OK, I once again ran a search, but couldnt find this article listed on here.  Thanks have to go to Organikum from another board ( - I dont know if this is the same Organikum that we have here, although I would have assumed that if it were then he would have posted this by now... anyways...

Copper Catalyzed Halogen Exchange in Aryl Halides: An Aromatic Finkelstein Reaction
Klapars, A. and Buchwald, S. L. (2002) JACS 124(50) 14844-14845 DOI:

DOI: 10.1021/ja027493n

A mild and general method for the conversion of aryl, heteroaryl, and vinyl bromides into the corresponding iodides was developed utilizing a catalyst system comprising 5 mol % of CuI and 10 mol % of a 1,2- or 1,3-diamine ligand. A variety of polar functional groups are tolerated, and even N-H containing substrates such as sulfonamides, amides, and indoles are compatible with the reaction conditions. Both the reaction rate and the equilibrium conversion of the aryl bromide depend on the choice of the halide salt and the solvent. The best results were obtained using NaI as the halide salt and dioxane, n-butanol, or n-pentanol as the solvents.

- - -

● **Assigned task**
According to the text on copper-catalyzed halogen exchange in aryl halides, state the two choices on which both the reaction rate and the equilibrium conversion of the aryl bromide depend.

- - -

Neural-network predictions for materials that may not exist

Task: estimate the ML-r²SCAN result for a-Fe₇₈B₁₁Co₇Zr₄ (remark: a learned potential made the glass; the modulus is about 15% above a fully relaxed glass's).
Answer: Young's modulus (Y) 151 GPa

Task: estimate the ML-r2SCAN+rVV10 result for amorphous Ge18S37Se32Nb13 (remark: a learned potential made the glass).
Answer: Young's modulus (Y) 18.0 GPa

Q: What does ML-r2SCAN+rVV10 give for melt-quenched amorphous ZrO₂-SrO-SiO₂ (molar ratio 88:7:5) (remark: a learned potential made the glass)?
A: The Young's modulus (Y) is 128 GPa.

Q: What does ML-r2SCAN+rVV10 give for melt-quenched amorphous TiO₂-Nb₂O₅-La₂O₃ (molar ratio 70.1:24:5.8) (remark: a learned potential made the glass)?
A: The Young's modulus (Y) is 97 GPa.

Q: What does ML-r2SCAN+rVV10 give for melt-quenched amorphous Ba₀.₅₈B₀.₄₂O₁.₁₂N₀.₀₆ (remark: a learned potential made the glass)?
A: The Young's modulus (Y) is 40.6 GPa.

Task: estimate the ML-r2SCAN+rVV10 result for melt-quenched amorphous Se₄₆P₃₂As₂₂ (remark: a learned potential made the glass).
Answer: Young's modulus (Y) 17.3 GPa

Q: What does ML-r2SCAN+rVV10 give for amorphous Te61Zr31Sr8 oxide (remark: a learned potential made the glass)?
A: The Young's modulus (Y) is 54 GPa.

Task: estimate the ML-r2SCAN+rVV10 result for melt-quenched amorphous B₆₈Ti₁₇N₁₅ (mass density 2.168 g cm⁻³) (remark: a learned potential made the glass).
Answer: Young's modulus (Y) 247 GPa

Q: What does ML-r2SCAN+rVV10 give for amorphous Ni51Si49 oxynitride with 43% N (remark: a learned potential made the glass)?
A: The Young's modulus (Y) is 122 GPa.

Q: What does ML-r2SCAN+rVV10 give for amorphous In43Ag37Al20 oxide (remark: a learned potential made the glass)?
A: The Young's modulus (Y) is 89 GPa.

Q: What does ML-r2SCAN+rVV10 give for melt-quenched amorphous Se₆₅As₂₃Ag₁₂ (remark: a learned potential made the glass)?
A: The Young's modulus (Y) is 20.4 GPa.

Q: What does ML-r2SCAN+rVV10 give for melt-quenched amorphous La₀.₇₇Si₀.₁₄Al₀.₀₉O₀.₂₇N₀.₈₆ (remark: a learned potential made the glass)?
A: The Young's modulus (Y) is 80 GPa.

Task: estimate the ML-r2SCAN+rVV10 result for melt-quenched amorphous C₄₉Zr₃₂Si₁₉ (mass density 2.085 g cm⁻³) (remark: a learned potential made the glass).
Answer: Young's modulus (Y) 150 GPa

Task: estimate the ML-r2SCAN+rVV10 result for amorphous P40Zn19Se41 (remark: a learned potential made the glass).
Answer: Young's modulus (Y) 30.5 GPa

Q: What does ML-r2SCAN+rVV10 give for melt-quenched amorphous Te₆₅Al₂₄Ge₁₁ (remark: a learned potential made the glass)?
A: The Young's modulus (Y) is 24.8 GPa.

Task: estimate the ML-r2SCAN+rVV10 result for melt-quenched amorphous S₆₀Ge₂₃Se₁₇ (remark: a learned potential made the glass).
Answer: Young's modulus (Y) 11.8 GPa

Task: estimate the ML-r²SCAN result for a-Ni₇₃Zr₁₇Fe₁₀ (remark: a learned potential made the glass; the modulus is about 15% above a fully relaxed glass's).
Answer: Young's modulus (Y) 122 GPa

Task: estimate the ML-r2SCAN+rVV10 result for melt-quenched amorphous ZrO₂-P₂O₅ (molar ratio 90.7:9.3) (remark: a learned potential made the glass).
Answer: Young's modulus (Y) 116 GPa

Task: estimate the ML-r2SCAN+rVV10 result for amorphous Sn34Sb66 (remark: a learned potential made the glass).
Answer: Young's modulus (Y) 37.0 GPa

Q: What does ML-r2SCAN+rVV10 give for melt-quenched amorphous Ge₀.₈₂Y₀.₁₈O₀.₇₆N₀.₇₆ (remark: a learned potential made the glass)?
A: The Young's modulus (Y) is 109 GPa.

Task: estimate the ML-r2SCAN+rVV10 result for amorphous In61Ge39 oxide (remark: a learned potential made the glass).
Answer: Young's modulus (Y) 95 GPa

Task: estimate the ML-r2SCAN+rVV10 result for melt-quenched amorphous Se₇₆As₁₆Ge₅Sb₃ (remark: a learned potential made the glass).
Answer: Young's modulus (Y) 13.7 GPa

Q: What does ML-r2SCAN+rVV10 give for melt-quenched amorphous Se₄₁Sb₄₀Te₁₉ (remark: a learned potential made the glass)?
A: The Young's modulus (Y) is 19.8 GPa.

Task: estimate the ML-r2SCAN+rVV10 result for melt-quenched amorphous P₄₆As₃₁Nb₂₃ (remark: a learned potential made the glass).
Answer: Young's modulus (Y) 79 GPa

- - -

● **Final answer**
The choice of the halide salt and the choice of the solvent.